According to the New York Daily News, an FBI panel recommended that the agency change its current definition of rape — “carnal knowledge of a female forcibly and against her will” — which was adopted in 1929, to a much broader definition: “penetration, no matter how slight, of the vagina or anus with any body part or object, or oral penetration by a sex organ of another person, without the consent of the victim.”
The proposed definition, which awaits approval by FBI Director Robert Mueller, was praised by both law-enforcement personnel and feminist activists. Police believe it will make it easier to report the number of rapes accurately because the FBI’s criteria will now “more closely match the ones that police departments around the country already use,” reports the Daily News. Eleanor Smeal, president of the Feminist Majority Foundation, which spearheaded the effort to have the definition changed, hailed the news as “a great victory.”
“This new definition will mean that, at long last, we will begin to see the full scope of this horrific violence,” Smeal added, “and that understanding will carry through to increased attention and resources for prevention and action.”
There is one place in America in which such “horrific violence” not only takes place regularly but is backed by the full might of the U.S. government: airports. Travelers who opt not to take chances with their health in the government’s X-ray scanners are instead subjected to highly invasive pat-downs — that is, when they’re not being blatantly strip-searched — that can involve groping of the genital area.

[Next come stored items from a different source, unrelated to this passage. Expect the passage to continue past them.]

Simulation summary

Within PBEsol, Ca₄S₃O (space group #221) (remark: doubtful: the cell and its end members may not have kept one structure) is found to have a formation energy referenced to the Fm3̄m phases of CaO and CaS of 178.3 meV per atom.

* YBS3 in C2/m: DFT-r2SCAN lowest optical phonon at the zone centre (negative if imaginary) 104.1 cm⁻¹, mean electronic relative permittivity 6.802, long-wavelength refractive index (mean over directions) 2.608
* Sc2CdIn in Fm-3m: DFT-PBEsol density of states within about 0.2 eV of the Fermi level 0.900 states/eV per atom, mean Fermi velocity 2.365 10⁵ m/s
* NaLiCdO2 in C2/m, ε_biax = +1.5% in the (001) plane: DFT-HSE06 lowest optical phonon at the zone centre (negative if imaginary) 52.50 cm⁻¹
* MgCu2SnTe4 in I-42m: PET-OMAD-S (machine-learned potential) (remark: without LO-TO splitting) highest zone-center phonon frequency 261 cm-1
* Ca2CoO3 in P-3m1, on the lattice of Ca2MnO3: DFT-r2SCAN (remark: doubtful: the run may have ended in a false, metastable or unconverged electronic or spin state) lowest optical phonon at the zone centre (negative if imaginary) 113.4 cm⁻¹
* CaMgZn2Al2 in P-3m1: DFT-r2SCAN resistivity from phonons at 300 K (in the basal plane) 14.95 μΩ cm, resistivity from phonons at 300 K (along c) 22.59 μΩ cm, electron-phonon coupling constant λ 0.417, electrons' mean free path at 300 K 10.32 nm
* ScNbO4 in C2/m, ε_biax = +1.6% in the (001) plane: MACE-MPA-0 (machine-learned potential) lowest optical phonon at the zone centre (negative if imaginary) 48.05 cm⁻¹
* Ti2NbTe2 in I4/mmm: HSE06+D3(BJ) calculated band gap 0.00 eV
* Pd3In in Pm-3m: M06-SX density of states within about 0.2 eV of the Fermi level 0.318 states/eV per atom, mean Fermi velocity 8.456 10⁵ m/s
* Cu2CdSiSe2Te2 in C2: DFT-HSE06 highest zone-centre vibration of the computed cell 400.7 cm⁻¹
* Zr3Mo3C4 in C2: AM05 formation energy -0.41 eV/atom
* CdZnGeO4 in Pmc21: DFT-r2SCAN calculated smallest direct gap 1.048 eV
Calculated properties

Crystal	Space group	Theory	Direct absorption at 589 nm [per μm]	Efficiency of an ideal solar cell 0.5 μm thick by direct absorption [%]
B1 silver(I) bromide	-	r2SCAN shifted to the HSE06 gap	0.00	0.2
ZnIr2Se4	Fd-3m, no. 227	r2SCAN shifted to the HSE06 gap	7.1	24.5
Ba4AgSb3O12	Im-3m, no. 229	r2SCAN shifted to the HSE06 gap	2.1	22.8
IrAsSe	P213	r2SCAN shifted to the HSE06 gap	0.00	9.7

(10-10) TiMoC2 surface in P6_3/mmc, no. 194
functional: r²SCAN
vacuum work function: 4.11 eV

DFT results

CrIr3 (P2/m) was studied in GGA-PBEsol (remark: not the ground state; doubtful: it relaxed to a cell whose proportions differ from the given one's by over 8%), where its volume equals 13.4 Å³ per atom. Within WC, ordered Mg0.5Hg0.5S (R3m) (at 2 GPa) is found to have a volume of 23.3 Å³ per atom. Within vdW-DF3-opt2, TiRu2 (P-6m2) is found to have a volume of 14.3 Å³ per atom. Within PET-OMAD-S (machine-learned potential), Ta4Nb2C3 (P3m1) is found to have a volume of 13.7 Å³ per atom.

Simulation summary

Mo15Ta [Pm-3m]; PET-OMAD-S (machine-learned potential); G_H 91.09 GPa; Young's modulus E in the Hill approximation 244.1 GPa; C11 418.7 GPa; C12 171.2 GPa; C44 74.06 GPa; Poisson's ratio ν_H in the Hill approximation 0.340
AlPd9Sn2 [P4/mmm]; N12; heat of formation -0.60 eV atom⁻¹
H4Pb2CuO4Cl2 [P4mm]; SCAN; magnetic moment per atom 0.08 μB/atom
C10H6B2F4N4 [C2/m]; evGW0@r2SCAN; calculated E_g^dir 7.089 eV
Ir7Sb [Fm-3m]; DFT (PBEsol); electronic density of states near the Fermi level (within about 0.4 eV) 0.744 states/eV per atom; G_H 179.4 GPa; Young's modulus E in the Hill approximation 456.8 GPa; C11 518.3 GPa; C12 243.5 GPa; C44 212.8 GPa
Al2FeMnPt2Ti2 [P-4m2]; DFT-LDA; heat of formation -0.74 eV atom⁻¹
TaRu3 [Pm-3m]; DFT (r2SCAN); electronic density of states near the Fermi level (within about 0.2 eV) 1.049 states/eV per atom; ⟨v_F⟩ 5.102 10⁵ m/s; G_H 137.3 GPa; Young's modulus E in the Hill approximation 357.3 GPa; C11 416.6 GPa; C12 239.8 GPa
Ge4SeTe3 [Pm]; hybrid DFT (HSE06); average volume per atom 26.6 Å3/atom
CdO4Zn [P21/c]; SevenNet-l3i5 (machine-learned potential); B_0 117 GPa
orthorhombic Al2O12W3; GW (G0W0@r2SCAN); calculated E_g^dir 7.593 eV
CdO [Fm-3m], +1% (110) biaxial strain; WC; average volume per atom 12.9 Å3/atom; vs experiment: unstrained CdO (Fm-3m): volume 12.94 Å³/atom (diffraction)
PdPtSb4 [P4/mmm]; PET-OMat-S (machine-learned potential); B_0 101 GPa
fluorite-type NiSi2; DFT (PBEsol); B_0 159 GPa
TiWMoCo [Imm2], on the lattice of TiNbMoCo; DFT-LDA; magnetic moment per atom 0.05 μB/atom
Mg3Pd12W [P4/mmm], at 6 gigapascals; DFT (r2SCAN); average volume per atom 14.6 Å3/atom
B4GaP5 [R3m]; hybrid DFT (HSE06) (remark: doubtful: it includes the strain energy of another functional's geometry); heat of formation -0.31 eV atom⁻¹
As2Sc3Se [P-3m1]; DFT (PBEsol); average volume per atom 19.8 Å3/atom
FeZr2Ga2 [P4/mbm], on the lattice of FeTi2Ga2; PBEsol+DMFT; largest screened d-shell local moment in the paramagnetic phase 0.726 μB; largest instantaneous d-shell moment m_inst 1.924 μB; quasiparticle mass enhancement 1/Z 1.787
Al7Co2Cu2Ni3 [Amm2], -1% (010) biaxial strain; MACE-MPA-0 (machine-learned potential); strain energy per atom 2.573 meV per atom; average in-plane normal stress (+ tensile, − compressive) -3.486 GPa
O12ReU3 [Im-3m]; PBEsol+U; average volume per atom 16.7 Å3/atom
Sb3Se4 [P63/m]; DFT (r2SCAN); a-axis lattice constant 10.81 angstrom; unit cell dimension c 3.934 angstrom; calculated density 5.679 g/cm3; mean distance to the closest neighbouring atom 2.809 angstrom
LiNaSSe3V2 [C2/m], +1.5% (001) biaxial strain; MACE-MPA-0 (machine-learned potential); average volume per atom 19.0 Å3/atom
MnPt6Zn5 [Immm]; DFT (PBEsol) (remark: not the ground state); B_0 203 GPa
HfIr [P4/mmm]; DFT (r2SCAN); electronic density of states near the Fermi level (within about 0.2 eV) 0.686 states/eV per atom; ⟨v_F⟩ 5.234 10⁵ m/s; G_H 72.13 GPa; Young's modulus E in the Hill approximation 195.4 GPa; C11 320.3 GPa; C12 146.1 GPa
Calculated properties

Calculations on Ca₂VO₃ (space group C2/m) with HSE06 yield a calculated E_gap of 3.49 eV.

Calculations on Ca₇PbCu₁₆S₁₆ (space group P-3m1) with r²SCANh yield a calculated E_gap of 2.33 eV.

When SrSnO3 (Pnma) is measured, the band gap is 4.1 eV. Calculations on cubic SrSnO₃ with HSE06 yield a calculated E_gap of 3.21 eV.

With r2SCAN, we obtain for SrZr2N3 (space group Pnma) a calculated E_gap of 0.00 eV.

With HSE06, we obtain for alpha-Mg₂C₃ a calculated E_gap of 2.42 eV.

With HSE06, we obtain for ZnIn₄P₄S (space group R3m) a calculated E_gap of 1.34 eV.

Calculations on Bi4Si5CO18 (space group Pm) with HSE06 yield a calculated E_gap of 5.04 eV.

In experiments on AgInGeSe4 (tetragonal), the band gap is 1.58 eV. With G0W0 with spin-orbit coupling, we obtain for AgInGeSe4 (space group I-4) a calculated E_gap of 1.93 eV.

With r²SCANh, we obtain for MgZn2-type BaMg₂ a calculated E_gap of 0.00 eV.

With G0W0 with spin-orbit coupling, we obtain for anti-Ruddlesden–Popper Ca₄Bi₂O a calculated E_gap of 1.46 eV.

With HSEsol, we obtain for Y₇CdIn₈Te₁₆ (space group R-3m) a calculated E_gap of 0.00 eV.

As measured, CoAsS (Pca21) has a band gap of 0.75 eV (cobaltite, 298 K). Calculations on CoAsS (space group Pca21) with HSE06 yield a calculated E_gap of 1.76 eV.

Computed values

Crystal, Case, Functional, Remark, Indium-115 quadrupolar coupling C_Q [MHz], Asymmetry ηQ of the quadrupole coupling tensor
a-InGaZnO4 obtained at a quenching rate of 3 K ps⁻¹, "In atom (bonded to 5 O; to 6 O without the defect; 2.48 Å from the defect) at interstitial H (charge -1; as a hydroxyl; nearest metals Zn at 2.3 Å, Ga at 2.3 Å, In at 2.5 Å, Ga at 2.8 Å and In at 2.8 Å)", r2SCAN, "such values missed their lab check, which had only other elements; a learned potential made the glass; it may ionize in a larger cell; metals trap two of the electrons, and in HSE06 such forms are almost never as stable as charge +1", -139, 0.37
First-principles data

NbO (#221), +2% biaxial strain parallel to (110) by r²SCAN => computed E_gap 0.00 eV [experiment: unstrained NbO (Pm-3m): band gap 0 eV (a metal, no gap)]
NiSeTe (#31) by GGA-PBEsol => DOS within ~0.2 eV of EF 0.546 states/eV per atom, G_Hill 31.96 GPa, VRH Young's modulus 86.47 GPa, isotropically averaged Drude plasma energy 3.773 eV, (ρλ)_avg over directions 17.02 10⁻¹⁶ Ω m², Hill-averaged Poisson ratio 0.353
rocksalt CaTe (#225) by r²SCAN => volume 32.5 Å³/atom [experiment: volume 31.93 Å³/atom (diffraction)]
AcLaTl2Se2S2 (P2/m) by LAK (remark: doubtful: it includes the strain energy of another functional's geometry) => E_form -1.75 eV atom⁻¹
GaIn3SSe3 (#160), [1-100], [0001] shear strain component = +1.5% by HSE06+D3(BJ) => softest optical mode frequency at q = 0 (negative if unstable) 19.71 cm⁻¹
NiPSn (#216) by GGA-PBEsol => DOS within ~0.2 eV of EF 0.641 states/eV per atom, average Fermi velocity 5.243 10⁵ m/s
LaO6Sr2Ta (#12), constrained to the Ba2LaTaO6 lattice by HSE => average nearest-neighbor distance 2.176 Å, average of the 5 shortest interatomic distances from the Sr site 2.646 Å
Al3As4In3Sb2 (#156) by SCAN => computed E_gap 0.38 eV
AlAs2B (#115), ε_[001] = +0.8%, uniaxial by r²SCAN => unit-cell parameter a 3.652 Å, lattice constant c 5.460 Å, ρ_calc 4.279 g/cm^3, average nearest-neighbor distance 2.225 Å, minimum first-shell distance around B 2.164 Å, distance from boron to the furthest atom in its first coordination sphere 2.164 Å
Co2Ge2Lu (#139), ε_[001] = -3%, uniaxial by PBEsol+DMFT => largest long-lived d-shell local moment in the paramagnetic state 0.230 μB, max. instantaneous d moment 1.398 μB, quasiparticle mass enhancement 1/Z 1.376
Ga3Hg3I3SeTe2 (#157) by HSE06+D3 => unit-cell parameter a 7.055 Å, lattice constant c 9.114 Å, ρ_calc 6.450 g/cm^3, average nearest-neighbor distance 2.651 Å
F6MoSr (#87), +2% strain along [110], no Poisson relaxation by GGA-PBEsol (remark: without LO-TO splitting) => highest-frequency Γ mode without LO–TO splitting 622 cm⁻¹
MgCdSe2 (P-4m2), -2.4% biaxial strain in the (001) plane by HSEsol => computed minimum direct band gap 2.314 eV
Nb5Ta (#65), constrained to the TaMo5 lattice by HSE => DOS within ~0.2 eV of EF 1.055 states/eV per atom
In2La3 (#71), -2.4% biaxial strain parallel to (010) by PET-OMAD-S (machine-learned potential) => volume 29.4 Å³/atom
Bi4O4Se3 (#38), -3.6% biaxial strain parallel to (010) by GGA-PBEsol => strain energy 19.95 meV atom⁻¹, average in-plane normal stress (+ tensile, − compressive) -4.745 GPa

Simulation summary

r²SCAN predicts that rhombohedral LuCsO2 (R-3m, No. 166) has an energy of formation of -2.9 eV per atom.
PBE predicts that trigonal Mo3CoN4 (P-3m1, No. 164) (treated as non-magnetic) has a density of 8.71 g/cm³, a cohesive energy of 5.89 eV/atom and a states at Fermi level of 0.62 per eV per atom.
r²SCAN+rVV10 gives tetragonal AgCsPoTe (P4/nmm, No. 129) a density of 6.50 g/cm³, a cohesive energy of 2.80 eV/atom and a states at Fermi level of 0.373 per eV per atom.
PBE gives tetragonal Rh2CsP2 (I4/mmm, No. 139) a calculated band gap of 0.0 eV.
PBE predicts that tetragonal HfLa2O4Te (P4/mmm, No. 123) has a calculated least direct gap of 1.60 eV.
r²SCAN gives triclinic GaMnSr2O5 (P1, No. 1) a net moment of 0.0 μB per atom.
r²SCAN predicts that cubic MnNaTe2 (Fd-3m, No. 227) has an energy of formation of -0.7 eV per atom.
r²SCAN+D4 predicts that rhombohedral Ac3LuTe6 (R-3c, No. 167) has a density of 7.65 g/cm³ and an energy above competing phases of 74 meV/atom.
r²SCAN gives Zr2V3Co (R-3m) a volume of 16 Å³ per atom.
In experiments on K2SiF6 (Fm-3m), the formation enthalpy is -2956 kJ/mol (298 K). HSE06 gives cubic K2SiF6 an energy of formation of -3.3 eV per atom.
r²SCAN+rVV10 predicts that rhombohedral SiF (R-3m, No. 166) has a calculated least direct gap of 0.47 eV.
r²SCAN+U predicts that monoclinic GaFe4CoO8 (P2_1, No. 4) has a largest atomic moment of 3.98 μB, a magnetisation of 0.94 T and a lead of parallel spins over the best other order of -125 meV per magnetic atom.
In the lab, GaFe3 (Fm-3m) shows a Curie temperature of 720 K. PBE force theorem, Monte Carlo gives L12 GaFe3 (transition: Curie) a Curie temperature by the force theorem of 1350 K.
PBE predicts that Lu2Y2Pu (R-3m) has a density of 8.50 g/cm³, an energy above competing phases of 49 meV/atom, a cohesive energy of 3.97 eV/atom and a states at Fermi level of 2.10 per eV per atom.
r²SCAN predicts that monoclinic V2Cu3Cs2Se8 (C2, No. 5) has an energy of formation of -0.8 eV per atom.
When TeO2 (P41212) is measured, the cohesive energy is 241.8 kcal/mol, or 3.495 eV per atom. When TeO2 (tetragonal 422, P41212) is measured, the density is 5990 kg/m³. r²SCAN+rVV10 predicts that TeO2 (P-3) has a density of 6.30 g/cm³, an energy above competing phases of 235 meV/atom and a cohesive energy of 3.62 eV/atom.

Calculated properties

[N12] Zr4FeGa [P4/mcc], (110) surface, 9.1 Å film (remark: doubtful: it includes the strain energy of another functional's geometry): surface energy = 1.7 J/m²
[optB88-vdW] YMn₄Si₂ [Cmmm], (100) face, 9.6 Å film (remark: doubtful: it includes the strain energy of another functional's geometry): surface energy = 2.7 J/m²
[PET-OMAD-S (machine-learned potential)] Ba₅AgZn₄ [P4/mmm], (110) face, 11.3 Å film: surface energy = 0.3 J/m²
[TM] TiNb₂Zn₆ [P6/mmm], (101̄0) face, 6.3 Å film (remark: doubtful: it includes the strain energy of another functional's geometry): surface energy = 2.2 J/m²
[LDA] VZrCN [R-3m], (11-20) surface, 6.2 Å film (remark: doubtful: it includes the strain energy of another functional's geometry): surface energy = 2.8 J/m²
[HSE12] FePt₅Zn₄ [P4/mmm], (110) face, 7.9 Å film (remark: doubtful: it includes the strain energy of another functional's geometry): surface energy = 1.8 J/m²
[HSE06] Y3ScAg2 [P4/mmm], (101) surface, 6.8 Å film (remark: doubtful: it includes the strain energy of another functional's geometry): surface energy = 1.1 J/m²
[EAM (force field)] Au₃Ag [P6₃/mmc], (0001) face, 7.2 Å film: surface energy = 0.9 J/m²
[MACE-MPA-0 (machine-learned potential)] Sr₂Ca₄La [P3m1], (112̄0) face, 5.8 Å film: surface energy = 0.4 J/m²
[PBEsol] cuprite Cu₂O, (311) face, 6.4 Å film: surface energy = 0.9 J/m²
[MEAM (force field)] Mn₅Fe [Cmmm], (010) face, 10.6 Å film: surface energy = 1.6 J/m²
[PBEsol] Si₃C₂Ge [Pmn2₁], (110) face, 8.9 Å film: surface energy = 1.8 J/m²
DFT results

compound & space group & system & theory & result \\
\hline
monoclinic nickel tungstate(010) surface & P2$_{1}$/c, no. 14 & slab thickness = 7.0 Å & BEEF-vdW & ionization energy 7.16 eV \\
monoclinic ZrSe$_{2}$I$_{2}$ & C2/m, no. 12 & - & HSE03+SOC & computed E$_{g}$^dir 1.678 eV \\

“There have been numerous documented cases wherein TSA agents have physically penetrated the vagina or anus of a traveler during the course of a pat down,” writes Paul Joseph Watson of Infowars.com. “As we [PrisonPlanet.com] reported last year, TSA screeners are now being trained to physically put their hands down fliers’ pants as part of the pat down procedure.”
The most infamous case of such invasive groping occurred earlier this year, when journalist Amy Alkon reported that a TSA screener penetrated her genitals “four times” during a search. “It was government-sanctioned sexual assault,” Alkon wrote.
Eventually Alkon had enough and screamed, “You raped me!” at the TSA agent. Later, when the agent in question found Alkon’s blog post about the incident, she “hired a lawyer who contacted Alkon asking her to remove the post, threatening her with a defamation lawsuit, and asking for a settlement of $500,000,” according to Forbes.
What happened to Alkon would almost certainly qualify as rape under the FBI’s proposed definition — as would similar assaults visited upon Ohio blogger Erin Chase and former Miss USA Susie Castillo, Watson reports. If Mueller approves the new definition, it will be instructive to watch how the courts deal with the lawsuits against the TSA that are sure to follow — and how the U.S. government, which claims to be a defender of women’s rights in such far-flung locales as Iraq and Afghanistan, defends its functionaries when they are accused of actions that the government would consider rape under any other circumstances.